+++ Text +++

Hefty Spending to Expand Activities Aggravated by Ranger Furloughs

Washington, DC — Despite cuts imposed by fiscal sequestration, the National Park Service (NPS) is spending hundreds of thousands of dollars to expand recreational activities that will further tax a shrunken corps of park rangers, according to Public Employees for Environmental Responsibility (PEER). As a result of the sequester, NPS indicates it will leave 900 permanent position vacancies unfilled and cut hiring of seasonal employees needed to respond to spiking visitation in spring and summer by 1,000 slots – significant reductions for an agency with a permanent workforce of approximately 15,000.

At the same time, the agency is spending $400,000 for a study justifying broader personal watercraft (jet-ski) use and another $100,000 for a commercially-sponsored bicycle race. In the case of jet-skis, NPS seeks to undo the effects of a July 2010 federal district court decision striking down special use regulations allowing jet-skis at Gulf Islands National Seashore in Florida and Pictured Rocks National Lakeshore in Michigan. The U.S. District Court for the District of Columbia found the NPS approvals woefully deficient in addressing negative effects on water and air quality, wildlife, visitor use and safety and in violation of the NPS Organic Act, the Administrative Procedures Act and the National Environmental Policy Act.

+++

Assignment
In the text on park spending, how much is the National Park Service spending on a study supporting broader jet-ski use?

+++ Source information +++

# Surrogate-model predictions for materials that may not exist (not simulated directly)

ML-HSE06 gives MnCoSi3 in Pbcn, no. 60 a predicted Eg of 0.7 eV. ML-PBEsol with spin–orbit coupling predicts that Cr2SnTe4 in Fd-3m has a resistivity ρ at 300 K of 92 uOhm cm. ML-r²SCAN+rVV10 predicts that a chromium(110) coating on zinc fluoride (110) (remark: this method failed a lab check) has a W_sep of 1.3 J/m². ML-HSE06 with spin–orbit coupling predicts that the InxGa1−xP (x = 0.5)/HgxZn1−xS (x = 0.375) interface, pseudomorphic on GaAs(001) (remark: this method failed a lab check) has a VBM of the first layer relative to the second layer of 0.6 eV.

Estimates, from a fitted model

Likewise, YPdP possesses an ML-estimated thermal conductivity of 5.9 W/(m K).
Estimates, from a fitted model

Columns: ML-estimated band gap [electronvolts]; ML-estimated formation energy [eV/atom]; ML-estimated shear modulus [GPa]
CuGaInO4: 2.29, -1.72, 59
CaEr3In3Ga2O13: 4.34, -2.84, 66
Al0.85In0.15P0.85Sb0.15 (space group F-43m, no. 216): 1.84, -0.61, 40.7
AgMgCrS3: 1.46, -0.94, 29.4
Ho0.2O3Tb1.8: 4.73, -3.85, 65
PtCr2S4 (space group P-3m1): 0.80, -0.76, 45.4
KIn0.15Ga0.85Te2: 1.59, -0.81, 11.4
CaCd4Te5: 1.77, -0.72, 11.9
Predictions of a model fitted to DFT for materials that may not exist

Calculations on AgS7Sc3Sn (space group P6_3/m) with ML-r2SCAN and r2SCAN+rVV10 yield a wavenumber of the highest-lying longitudinal polar phonon of 393 cm-1.

Calculations on NPr3S3 (space group Pnma) with ML-r2SCAN shifted to the HSE06 gap yield a long-wavelength refractive-index anisotropy of 0.03.

Calculations on CaSn2Y2 (space group P-6) with ML-r2SCAN yield a C12 of 33 GPa.

Calculations on BiRu2 (space group P4/nmm) with ML-r2SCAN yield an unscreened Drude ħω_p of 4.1 eV.

With ML-r2SCAN shifted to the HSE06 gap, we obtain for CaF12Nb2 (space group P1) a long-wavelength refractive index of 1.52.

Calculations on Co2TiV (space group Fm-3m) with ML-r2SCAN yield a transverse sound velocity of 3.6 km/s.

Calculations on CrMnNi2 (space group Pmmm) with ML-r2SCAN yield a volume of 12 Å³/atom.

Calculations on Ge2Sc6SiTe3 (space group C2/m) with ML-r2SCAN+rVV10 yield a ratio of bulk modulus to shear modulus of 1.6.

Calculations on Ce3Fe3Sn2Zn (space group Amm2) with ML-r2SCAN yield an estimated E_g^SOC of 0.0 eV.

Calculations on Al5Ni2Sr (space group Immm) with ML-r2SCAN yield a minimum plasma energy ħω_p of 4.1 eV.

Calculations on C2Hf3NRhSbTa (space group P4/nmm) with ML-r2SCAN yield a ρ_calc of 13 g/cm³.

With ML-r2SCAN, we obtain for Ge2N3SiTa12 (space group P-1) a Poisson's ratio σ of 0.30.

Calculations on Si on N's site in Zr3WN6 (space group Ia-3) with ML-r2SCAN with HSE06 band edges (remark: further charges may be stable) yield an E_CBM - E(0/1−) of 0.2 eV.

With ML-r2SCAN, we obtain for Al7Ba6CaEu35Mg28 (space group C2) an unscreened plasma energy (minimum over polarisation directions) of 1.0 eV.

Calculations on Cr4PtTa5 (space group P4/mmm) with ML-r2SCAN yield a ρλ product along the best axis of 11 ×10⁻¹⁶ Ω m².

Calculations on CrH2HfO10P2V (space group P-1) with ML-r2SCAN+U yield a CB1–CB2 separation within the CBM spin channel of 0.1 eV.

With ML-r2SCAN+rVV10 shifted to the HSE06 gap, we obtain for Br10Ca3Rb4 (space group I4/mmm) an estimated E_onset − E_g of 0.17 eV.

Calculations on FNbO3Zn (space group C2/m) (absolute temperature 300 K) with ML-r2SCAN+rVV10 yield a phonon frequency below which 90% of the heat is carried of 267 cm-1.

With ML-r2SCAN, we obtain for NpO8Pb2Te (space group P312) a polaron-renormalised hole mass of 9 m_0.

With ML-r2SCAN+rVV10, we obtain for Bi2Ca3Sn9 (space group Cmcm) an energy of cohesion of 3.4 eV per atom.

Calculations on O13P2Se3Sr2 (space group R3) with ML-r2SCAN yield a hole DOS mass m_dh of 10 m_0.

With ML-r2SCAN, we obtain for LaMgPt (space group Pnma) a reflectance trough wavelength of 419 nm.

With ML-r2SCAN+rVV10, we obtain for Ag2AlGaSSe3 (space group Cm) a hydrostatic bulk modulus of 61 GPa.

With ML-r2SCAN, we obtain for the (100) facet of OPt2 (space group P2_1/m) a direction-averaged surface stress (tensile positive) of 2.1 N/m.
Properties predicted by machine learning for possibly hypothetical materials (not first-principles results):

Ca18Mg7Zn3Bi28Rh2Au21 in P-4m2 by ML-r²SCAN -> unscreened plasma frequency 2.70 eV
bcc molybdenum, dilute solid solution of scandium by ML-r²SCAN -> solution energy referenced to the solute's elemental chemical potential -0.13 eV
amorphous silicon yttrium calcium oxynitride (Si0.77Y0.18Ca0.05O0.969N0.594) by ML-r²SCAN+rVV10 (remark: a learned potential made the glass) -> formation energy per atom -2.37 eV/atom
amorphous lutetium yttrium oxynitride (Lu0.86Y0.14O0.18N0.88) by ML-r²SCAN with HSE06's shift (remark: a learned potential made the glass; this method failed a lab check) -> predicted band gap energy by the Tauc method 2.73 eV
Sn in Co at 600 K by ML-r²SCAN -> ΔG_seg (bulk → GB) -0.65 eV
cubic Ag12Au18Fe5Mn5 in No. 221 by ML-GGA-PBEsol -> electrical resistivity at 300 K 13.1 uOhm cm
rhombohedral AlBi2CoO6 in No. 146 by ML-r²SCAN+U -> average electron effective mass 0.75 m_0
orthorhombic Mg14O27P2V4Zn in No. 47, at a temperature of 300 K by ML-r²SCAN+U -> phonon thermal conductivity of the isotopically pure crystal 9.8 W/(m K)
amorphous As37S25Se21Te17 by ML-r²SCAN (remark: a learned potential made the glass) -> static dielectric constant 13.1
tetragonal Ge9H2O20P2Zr in No. 110, oxygen vacancy hopping, ion charge: -2, path: the easiest by ML-HSE06 on a learned potential's paths -> migration barrier 0.80 eV
rhombohedral Be3CoTe4 in No. 166 by ML-r²SCAN -> r2SCAN high-frequency relative permittivity 10.1
tetragonal CaIr2TaTi in No. 119 by ML-r²SCAN -> bulk modulus B 152 GPa
InAs0.3125P0.6875/In0.3125Al0.6875As0.375Sb0.625 on GaSb(001) by ML-HSE06 + spin-orbit coupling (remark: this method failed a lab check) -> hole barrier from the first layer into the second layer -0.31 eV
monoclinic BaCa2Ga2 in No. 12, (10-1) surface by ML-BEEF-vdW, on RPBE's structures -> BEEF-vdW hydrogen adsorption energy E_ads -0.46 eV
ScSi/Ga2AsP(001) metal-semiconductor junction by ML-r²SCAN -> interface energy -0.30 J/m²
monoclinic BiCs7O3Te2 in No. 4 by ML-r²SCAN -> r2SCAN high-frequency relative permittivity 3.73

Properties predicted by machine learning for known or invented materials (not first-principles results)

ML-r2SCAN meta-GGA run on ScMnSi2 in Pmmn finished: ω_p = 2.31 eV
ML-r2SCAN meta-GGA run on UVS3 in No. 62, neutral vacancy on the U sublattice, U-rich growth conditions finished: formation enthalpy = 4.27 eV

+++

Answer below
$400,000